:: To do ::
According to the mailing-list message on MPICH3 and Nagfor, which flag is being passed in to build another version of MPICH3?

[mpich-discuss] MPICH3 and Nagfor: Corrupts writing/IO?

Thompson, Matt (GSFC-610.1)[SCIENCE SYSTEMS AND APPLICATIONS INC] matthew.thompson at nasa.gov
Wed Jan 18 09:53:53 CST 2017


Ken, et al,

I have found one more possible issue with NAG. It seems to be due to the 
use of, in MPICH, statements like:

integer*8
real*8

Why? Well, by default, NAG really wants those to be integer*2 and real*2 
because their default is -kind=sequential (as kind numbers are 
implementation dependent). I'm currently trying to build another version 
of MPICH3 by passing in -kind=byte (4,8,... instead of 1,2...) because I 
can't build any upstream libraries (e.g., HDF5) with -kind=byte if the 
MPI wasn't built that way. Fun!


Now, it might be impossible to change such MPI modules to use 
'selected_real_kind' and 'selected_int_kind' (as is allowed in F90), 
but, it might be good if anyone cared to.

The one I'm more concerned with is seeing "integer*8" in:

  test/mpi/f08/coll/allredopttf08.f90

That is part of the F08 interface. Once you are F08, you could (should?) 
just use INT64, REAL32, etc. like is done in:

   src/binding/fortran/use_mpi_f08/mpi_f08_types.f90

or selected_real/int_kind by default.

Still, no matter what, I'm happy I have a working stack!

Matt

On 01/17/2017 01:18 PM, Thompson, Matt (GSFC-610.1)[SCIENCE SYSTEMS AND 
APPLICATIONS INC] wrote:
> Ken,
>
> I just tried your configure (with enable-cxx) and it seemed to work!
> Thanks!
>
> I suppose I should try and figure out what flag caused the corruption
> but it's working. Don't really want to poke the bear right now.
>
> Matt
>
>
> On 01/12/2017 04:46 PM, Kenneth Raffenetti wrote:
>> Can you check your compiler flags and make sure they are all necessary?
>> I was able to reproduce the error locally with your settings, but a more
>> default configuration works fine. I.e.
>>
>> ./configure --prefix=$PWD/i --disable-wrapper-rpath CC=gcc CXX=g++
>> FC=nagfor F77=nagfor FCFLAGS=-mismatch FFLAGS=-mismatch
>> --enable-fortran=all
>>
>> Ken
>>
>> On 01/12/2017 10:54 AM, Thompson, Matt (GSFC-610.1)[SCIENCE SYSTEMS AND
>> APPLICATIONS INC] wrote:
>>> All,
>>>
>>> I've been having some "fun" recently trying to get an MPI stack built
>>> with nagfor 6.1. I've tried Open MPI and MVAPICH2 and failed to even
>>> build the MPI stack, SGI MPT doesn't like nagfor, and Intel MPI I'm
>>> guessing wouldn't either.

:: Data segment ::
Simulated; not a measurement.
{"formula": "KCrTeO6", "space_group": "P312", "property": "electric field gradients and quadrupole couplings", "method": {"name": "r²SCAN", "program": "dft", "known_error": "In our tests on 74 crystals, none a known magnet or with a U, 83 quadrupole couplings lay typically 10% from the measured ones, but small ones can be far off, and in four salts with nearly degenerate d orbitals Fe's Mössbauer splittings were mostly 1.6 to 3 times too large."}, "notes": ["The gradients are for atoms at rest. Vzz is the tensor's principal value of largest size. A coupling is the size of eQVzz/h, for the isotope's tabulated quadrupole moment Q (Stone, IAEA, INDC(NDS)-0833, 2021).", "Spin–orbit coupling is left out, which can move the gradients at and beside Te. In our tests it moved some heavy elements' by next to nothing, and Bi's in Bi₂Se₃ by over half.", "The gradients are those of the magnetic state, whose order, uneven filling of the orbitals or slight distortion can give a site a gradient or an asymmetry that the structure's symmetry forbids. Where it makes a site's atoms differ, the largest is given. An NQR line leaves out the hyperfine field of that order, which would split it.", "The remaining notes are on the crystal's structure and ground state.", "r²SCAN can choose the wrong magnetic order, or give one to a crystal that really has none."], "caution": "The crystal's structure or ground state is in some doubt; see the notes after the results.", "structure": {"cell": {"a": 5.095, "c": 5.933}, "sites": [["K", "1a", 0, 0, 0], ["Cr", "1d", "1/3", "2/3", 0.5], ["Te", "1f", "2/3", "1/3", 0.5], ["O", "6l", 0.0099, 0.4052, 0.6831]], "relaxed_in": "r²SCAN", "starting_structure": "a calculated one from the Alexandria database"}, "values": {"sites": {"K": {"Vzz_1e21_V_per_m2": -1.21, "asymmetry": 0.01, "Vzz_axis": "along c", "isotope": "39K", "quadrupole_coupling_size_MHz": 1.77, "highest_NQR_line_MHz": 0.885}, "Cr": {"Vzz_1e21_V_per_m2": -11.6, "asymmetry": 0.03, "isotope": "53Cr", "quadrupole_coupling_size_MHz": 42.1, "highest_NQR_line_MHz": 21.0}, "Te": {"Vzz_1e21_V_per_m2": 2.22, "asymmetry": 0.09}, "O": {"Vzz_1e21_V_per_m2": 7.91, "asymmetry": 0.59, "isotope": "17O", "quadrupole_coupling_size_MHz": 4.9, "highest_NQR_line_MHz": 1.39}}}, "ground_state": {"method": "r²SCAN", "program": "dft", "energy_above_hull_meV_per_atom": 89, "magnetic_order": "antiferromagnetic"}, "notes_on_the_results": {"notes": ["The remaining notes are on the crystal's structure and ground state.", "Without a U, the gap in r²SCAN of a compound with moments on an open d shell can be several times too narrow."]}, "run_times": {"this_property": ["r²SCAN single point with electric field gradients (18 atoms, 256 k-points, spin-polarised): 54 s on 16 vCPUs (Intel Xeon)."]}}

:: Your solution ::
-kind=byte